## Work order 1
List the three kinds of inference-time search procedure that the note on diversity training and search names right after the words "an inference-time search procedure".
## Work order 2
Using the note on diversity training and search, answer each of the following.
(a) What date does the note carry?
(b) According to the note, what does GRPO's collapsed distribution never propose?
(c) What does optimizing for set-quality trade away?

## Exercise text
=-=-=

Reasoning and Learning Architectures

Should training maximize diversity when models feed into search?

If a model runs inside a test-time search loop that samples many rollouts and picks the best, does training for entropy and diversity unlock better solutions than training for a single sharp answer?

Note · 2026-05-28 · sourced from Reinforcement Learning
How should we allocate compute budget at inference time?

The default post-training objective optimizes a single scalar reward, which pushes the policy toward a low-entropy distribution that concentrates probability on one mode. That is the right behavior if the model answers once and you take what it says. But increasingly the model is a component inside an inference-time search procedure — AlphaEvolve-style evolutionary search, best-of-k sampling, pass@k selection — that draws many rollouts and keeps the best. Here a model that always emits the same near-optimal answer is a liability: search has nothing to select among.

Vector Policy Optimization makes the consequence explicit. The thing the deployment loop actually rewards is not the single best response but the quality of the best response in a set, and the gap between diversity-trained and scalar-trained policies widens as the search budget grows. For evolutionary search the effect is categorical: VPO-trained models solve problems that GRPO-trained models cannot solve at all, because GRPO's collapsed distribution never proposes the seed variation that search needs to mutate from.

Why it matters: it inverts a tacit assumption. We tend to treat entropy reduction as evidence that training worked — the model "knows the answer." But if the model is a generator feeding a selector, sharpness is overfitting to the wrong objective. The post-training target should match the inference-time objective, and when inference is search, that objective is coverage of competent modes. The tension is real: optimizing for set-quality trades away single-shot pass@1, so the choice depends on whether deployment samples once or many times.

=-=-=

## Dataset
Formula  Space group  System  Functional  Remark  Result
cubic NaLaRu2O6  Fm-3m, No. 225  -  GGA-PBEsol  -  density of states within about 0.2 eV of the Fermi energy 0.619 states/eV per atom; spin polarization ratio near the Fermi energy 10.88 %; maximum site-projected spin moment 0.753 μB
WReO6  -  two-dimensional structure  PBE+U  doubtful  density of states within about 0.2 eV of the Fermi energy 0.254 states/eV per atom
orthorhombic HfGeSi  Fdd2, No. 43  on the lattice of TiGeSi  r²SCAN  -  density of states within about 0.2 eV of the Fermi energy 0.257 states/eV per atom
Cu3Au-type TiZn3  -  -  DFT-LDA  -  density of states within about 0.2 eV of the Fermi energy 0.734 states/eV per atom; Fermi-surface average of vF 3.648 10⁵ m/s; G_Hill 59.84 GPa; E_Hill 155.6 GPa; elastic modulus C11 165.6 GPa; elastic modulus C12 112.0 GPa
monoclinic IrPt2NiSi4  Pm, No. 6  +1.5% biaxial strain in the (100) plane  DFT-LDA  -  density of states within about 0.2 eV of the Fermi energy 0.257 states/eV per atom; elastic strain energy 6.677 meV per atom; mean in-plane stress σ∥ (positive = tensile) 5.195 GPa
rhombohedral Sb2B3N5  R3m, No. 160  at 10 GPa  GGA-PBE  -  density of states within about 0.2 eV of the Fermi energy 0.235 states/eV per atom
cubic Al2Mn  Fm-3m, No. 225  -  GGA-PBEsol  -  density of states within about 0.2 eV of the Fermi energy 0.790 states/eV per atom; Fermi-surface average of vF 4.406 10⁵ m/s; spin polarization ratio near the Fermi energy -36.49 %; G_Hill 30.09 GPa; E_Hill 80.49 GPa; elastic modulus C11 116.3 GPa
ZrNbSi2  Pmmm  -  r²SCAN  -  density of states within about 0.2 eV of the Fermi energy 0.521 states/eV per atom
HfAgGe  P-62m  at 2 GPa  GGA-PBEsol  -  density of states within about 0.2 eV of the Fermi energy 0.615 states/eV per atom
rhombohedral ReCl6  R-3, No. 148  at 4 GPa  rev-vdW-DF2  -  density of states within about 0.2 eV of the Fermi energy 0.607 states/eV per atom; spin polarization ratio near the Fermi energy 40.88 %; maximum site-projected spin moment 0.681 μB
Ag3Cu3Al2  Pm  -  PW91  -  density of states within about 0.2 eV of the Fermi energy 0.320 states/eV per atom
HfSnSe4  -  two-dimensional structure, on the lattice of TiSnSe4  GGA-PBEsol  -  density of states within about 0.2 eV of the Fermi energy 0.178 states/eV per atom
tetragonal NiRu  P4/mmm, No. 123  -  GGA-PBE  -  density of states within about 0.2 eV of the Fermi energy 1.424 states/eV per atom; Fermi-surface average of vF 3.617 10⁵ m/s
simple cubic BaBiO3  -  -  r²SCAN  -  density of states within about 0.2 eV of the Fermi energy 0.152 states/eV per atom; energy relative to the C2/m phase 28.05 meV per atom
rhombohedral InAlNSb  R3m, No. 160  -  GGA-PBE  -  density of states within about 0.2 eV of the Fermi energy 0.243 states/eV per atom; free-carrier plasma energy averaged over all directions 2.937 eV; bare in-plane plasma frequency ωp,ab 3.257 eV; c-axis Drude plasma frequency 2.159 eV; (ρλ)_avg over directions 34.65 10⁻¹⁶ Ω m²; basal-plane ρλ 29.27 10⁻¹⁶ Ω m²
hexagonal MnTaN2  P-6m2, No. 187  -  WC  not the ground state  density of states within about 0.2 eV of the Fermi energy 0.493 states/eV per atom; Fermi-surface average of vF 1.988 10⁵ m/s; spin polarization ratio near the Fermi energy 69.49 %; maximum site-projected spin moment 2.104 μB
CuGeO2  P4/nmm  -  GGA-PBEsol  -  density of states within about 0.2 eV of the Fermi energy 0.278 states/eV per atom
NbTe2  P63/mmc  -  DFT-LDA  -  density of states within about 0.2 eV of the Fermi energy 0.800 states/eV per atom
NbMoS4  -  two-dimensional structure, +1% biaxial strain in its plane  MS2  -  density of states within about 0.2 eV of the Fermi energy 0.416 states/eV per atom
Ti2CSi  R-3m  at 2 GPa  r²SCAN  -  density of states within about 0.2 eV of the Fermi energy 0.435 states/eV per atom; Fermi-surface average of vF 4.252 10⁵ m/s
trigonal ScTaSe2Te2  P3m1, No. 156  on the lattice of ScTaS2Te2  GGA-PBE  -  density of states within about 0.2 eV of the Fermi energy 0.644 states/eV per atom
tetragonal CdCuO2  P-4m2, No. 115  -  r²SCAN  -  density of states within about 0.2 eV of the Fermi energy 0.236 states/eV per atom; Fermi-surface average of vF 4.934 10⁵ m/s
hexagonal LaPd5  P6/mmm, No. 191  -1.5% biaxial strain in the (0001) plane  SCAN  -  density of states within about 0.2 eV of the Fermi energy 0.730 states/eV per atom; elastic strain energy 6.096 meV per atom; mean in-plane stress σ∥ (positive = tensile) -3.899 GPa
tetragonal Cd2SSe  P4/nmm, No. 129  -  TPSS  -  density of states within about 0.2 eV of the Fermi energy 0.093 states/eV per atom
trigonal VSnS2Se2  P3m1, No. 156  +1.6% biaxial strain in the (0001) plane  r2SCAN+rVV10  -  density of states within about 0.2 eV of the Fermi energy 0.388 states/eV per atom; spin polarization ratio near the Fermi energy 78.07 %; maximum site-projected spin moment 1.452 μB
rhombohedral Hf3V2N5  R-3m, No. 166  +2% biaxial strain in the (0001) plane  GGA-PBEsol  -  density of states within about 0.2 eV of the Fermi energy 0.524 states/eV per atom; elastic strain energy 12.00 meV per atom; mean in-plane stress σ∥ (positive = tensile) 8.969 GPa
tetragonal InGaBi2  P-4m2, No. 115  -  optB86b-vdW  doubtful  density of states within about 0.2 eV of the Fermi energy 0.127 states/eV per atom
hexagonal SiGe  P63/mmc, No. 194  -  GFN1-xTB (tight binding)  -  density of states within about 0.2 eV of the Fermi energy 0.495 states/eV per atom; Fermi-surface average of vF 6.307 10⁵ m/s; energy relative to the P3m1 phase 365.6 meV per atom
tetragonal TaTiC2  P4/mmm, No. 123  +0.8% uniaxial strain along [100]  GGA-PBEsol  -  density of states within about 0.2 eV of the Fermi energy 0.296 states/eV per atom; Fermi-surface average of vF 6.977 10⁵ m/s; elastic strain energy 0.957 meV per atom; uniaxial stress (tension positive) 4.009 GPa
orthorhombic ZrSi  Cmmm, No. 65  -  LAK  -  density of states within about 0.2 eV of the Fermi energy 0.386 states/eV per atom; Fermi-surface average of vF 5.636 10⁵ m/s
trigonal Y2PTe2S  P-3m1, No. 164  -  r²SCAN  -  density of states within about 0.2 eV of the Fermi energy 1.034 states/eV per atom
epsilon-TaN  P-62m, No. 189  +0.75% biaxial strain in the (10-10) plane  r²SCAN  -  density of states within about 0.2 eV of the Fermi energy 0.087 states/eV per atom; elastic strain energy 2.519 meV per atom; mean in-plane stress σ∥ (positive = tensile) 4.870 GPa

=-=-=

## Problem solution 1
- AlphaEvolve-style evolutionary search
- best-of-k sampling
- pass@k selection

## Problem solution 2
(a) 2026-05-28
(b) The seed variation that search needs to mutate from
(c) Single-shot pass@1